• **YOUR TASK**: List all six factors, numbered (i) to (vi), that the text on the New Advisory Agreement says the Board considered with respect to each New Portfolio.

• **PAGE TEXT**:
# # # #

In voting to approve the New Advisory Agreement, the Board considered the overall fairness of the New Advisory Agreement and factors it deemed relevant with respect to each New Portfolio, including, but not limited to: (i) the nature, extent and quality of the services to be provided by the Adviser, (ii) that the investment personnel who currently manage the New Portfolio s would continue to manage the New Portfolios as employees of the Adviser, (iii) that the fees and expenses of the New Portfolios after the Merger are expected to remain the same, (iv) the projected profitability of the New Portfolios to the Adviser and its affiliates; (v) whether the projected economies of scale would be realized as the New Portfolios grow and whether any breakpoints are appropriate at certain asset levels; and (vi) other benefits that may accrue to the Adviser from its relationship with the New Portfolios. The Board also considered that the Merger might not be consummated if the New Advisory Agreement was not approved by the Board and the shareholders of each New Portfolio.

# # # #

• **DATASET RECORDS**:
Simulation summary

1. La$_{3}$RuGa [Pnma]: r2SCAN meta-GGA N_5d(E$_{F}$) of La in states/(eV·La atom) 0.60, N_4f(E$_{F}$) of La in states/(eV·La atom) 0.067, N_4d(E$_{F}$) of Ru in states/(eV·Ru atom) 0.31, N_4s(E$_{F}$) of Ga in states/(eV·Ga atom) 0.019, N_4p(E$_{F}$) of Ga in states/(eV·Ga atom) 0.32
2. PbY6O12 [P-1]: r2SCAN meta-GGA μ_0M_s 0.044 T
DFT results

When SrCuMnSe3 (Cmcm) is calculated with DFT (r2SCAN), the a-axis length is 3.980 Å, the lattice parameter b is 13.27 Å and the unit cell dimension c is 9.940 Å.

First-principles data

We ran PBE+D3(BJ) on AuGaTe2 (P-6m2, No. 187) and found that its formation energy per atom is 0.10 eV atom⁻¹.
When In6N2As3Sb (P3m1, No. 156) is calculated with PBEsol+D3, the formation energy per atom is 0.03 eV atom⁻¹.
When Pb2TiSnO6 (Pmm2, No. 25) is calculated with DFT (LDA), the formation energy per atom is -2.16 eV atom⁻¹.
When Sc3AlN4 (P4/mmm, No. 123) is calculated with DFT-r2SCAN, the formation energy per atom is -1.91 eV atom⁻¹.
We ran PET-OMat-S (machine-learned potential) on NiAs (nickel arsenide) (P63/mmc, No. 194) (hexagonal wurtzite as starting point) and found that its formation energy per atom is -0.04 eV atom⁻¹. Experiment gives NiAs (hexagonal, P63/mmc) a formation enthalpy of -72 kJ/mol (298 K).
When normal spinel magnesium orthostannate is calculated with MACE-MPA-0 (machine-learned potential), the formation energy per atom is -2.38 eV atom⁻¹.
When NaPSe2 (C2/m, No. 12) is calculated with rSCAN (remark: doubtful: it includes the strain energy of another functional's geometry), the formation energy per atom is -0.57 eV atom⁻¹.
When perovskite sodium zinc fluoride is calculated with DFT-r2SCAN, the formation energy per atom is -2.79 eV atom⁻¹. In experiments on it, the formation enthalpy is -1344 kJ/mol (powder, 298 K, solution calorimetry in nitric acid).
When CdZnSe2 (P3m1, No. 156) is calculated with DFT (LDA) (remark: doubtful: it includes the strain energy of another functional's geometry), the formation energy per atom is -0.52 eV atom⁻¹.
We ran DFT-r2SCAN on Ca2PbO4 (calcium plumbate) (Pbam, No. 55) and found that its formation energy per atom is -2.40 eV atom⁻¹.
When SnSi4C5 (I-4m2, No. 119) is calculated with DFT-PBEsol, the formation energy per atom is 0.00 eV atom⁻¹.
When BiInSb2Te6 (R3m, No. 160) is calculated with DFT (LDA), the formation energy per atom is -0.18 eV atom⁻¹.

Calculated properties

compound, space group, system, method, work function φ [eV]
monoclinic Co2GeSi, P21, "(100) facet, 9.1 Å thin film", GGA-PBE, 4.5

First-principles data

NaLiTaNbO6 (space group R3) by revPBE (remark: doubtful) -> hole effective mass m_h* harmonically averaged over directions 2.352 mₑ
PtCuAl3 (space group P3m1), neutral N interstitial, 30-atom cell by DFT (PBEsol) -> near-Fermi-level density of states (DOS, window half-width ≈ 0.4 eV) 0.207 states/eV per atom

MoHfGaAlO8 (space group Cm, no. 8) by DFT-r2SCAN (remark: doubtful: the cell and its end members may not have kept one structure) => formation energy referenced to the Cm phases of Ga2HfMoO8 and Al2HfMoO8 1.967 meV per atom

Computed values

HSE06//r²SCAN+rVV10 predicts that the removal of one surface atom as SiCl(g) on partially Cl-substituted Si(100)-(2×1):H (one H per dimer atom, 3.4 H nm⁻² exchanged for Cl) (surface unit cell of 1.18 nm²) (remark: not checked against measurements; an upper bound) has an E_rem, lowest value among the sites found, any ligands sourced from the surface of 6.12 eV.
r²SCAN+rVV10 predicts that the removal of one surface atom as Al(g) on Al(111) surface carrying 29.0 adsorbed oxygen atoms per nm², with no termination before adsorption (surface unit cell of 0.83 nm²) (remark: not checked against measurements; a rebuilt layer, which a real surface needn't reach; an upper bound) has an E_rem, lowest value among the sites found, any ligands sourced from the surface of 3.87 eV.
r²SCAN+rVV10 predicts that the removal of one surface atom as CuBr(g) on Cu(111) surface carrying 9.1 adsorbed bromine atoms per nm², with no termination before adsorption (surface unit cell of 0.66 nm²) (remark: not checked against measurements; a rebuilt layer, which a real surface needn't reach; an upper bound) has an E_rem, lowest value among the sites found, any ligands sourced from the surface of 2.01 eV.
rev-vdW-DF2//r²SCAN+rVV10 predicts that the removal of one surface atom as SiCl(g) on 2×1-reconstructed Si0.5Ge0.5(100) surface, one H per dimer atom, after 4.9 H per square nanometre are replaced by Cl (surface unit cell of 1.23 nm²) (remark: not checked against measurements; an upper bound; one random arrangement of the alloy) has an E_rem, lowest value among the sites found, any ligands sourced from the surface of 4.97 eV.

According to transition-state theory on r²SCAN+rVV10, tricarbonyl(2,3-dimethylbutadiene)ruthenium adsorbed on a full inhibitor layer of butanethiol (bound by BuSH → C4H9S* + ½ H2; 5.6 per nm²), less one molecule per cell, on bare TiN(100) (1.78 nm² cell, gas at 10 Pa) (remark: not checked against measurements; its electronic state is in doubt; the reference layer relaxed to a lower form; with estimated vibrations) has a common logarithm of the fraction of sites occupied by the intact molecule at equilibrium at 250 °C, disregarding reactions of -10.7.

# # # #

• **WORKED SOLUTION**:
The Board considered these six factors:
(i) the nature, extent and quality of the services to be provided by the Adviser;
(ii) that the current investment personnel would continue to manage the New Portfolios as employees of the Adviser;
(iii) that the fees and expenses of the New Portfolios after the Merger are expected to remain the same;
(iv) the projected profitability of the New Portfolios to the Adviser and its affiliates;
(v) whether the projected economies of scale would be realized as the New Portfolios grow and whether any breakpoints are appropriate at certain asset levels;
(vi) other benefits that may accrue to the Adviser from its relationship with the New Portfolios.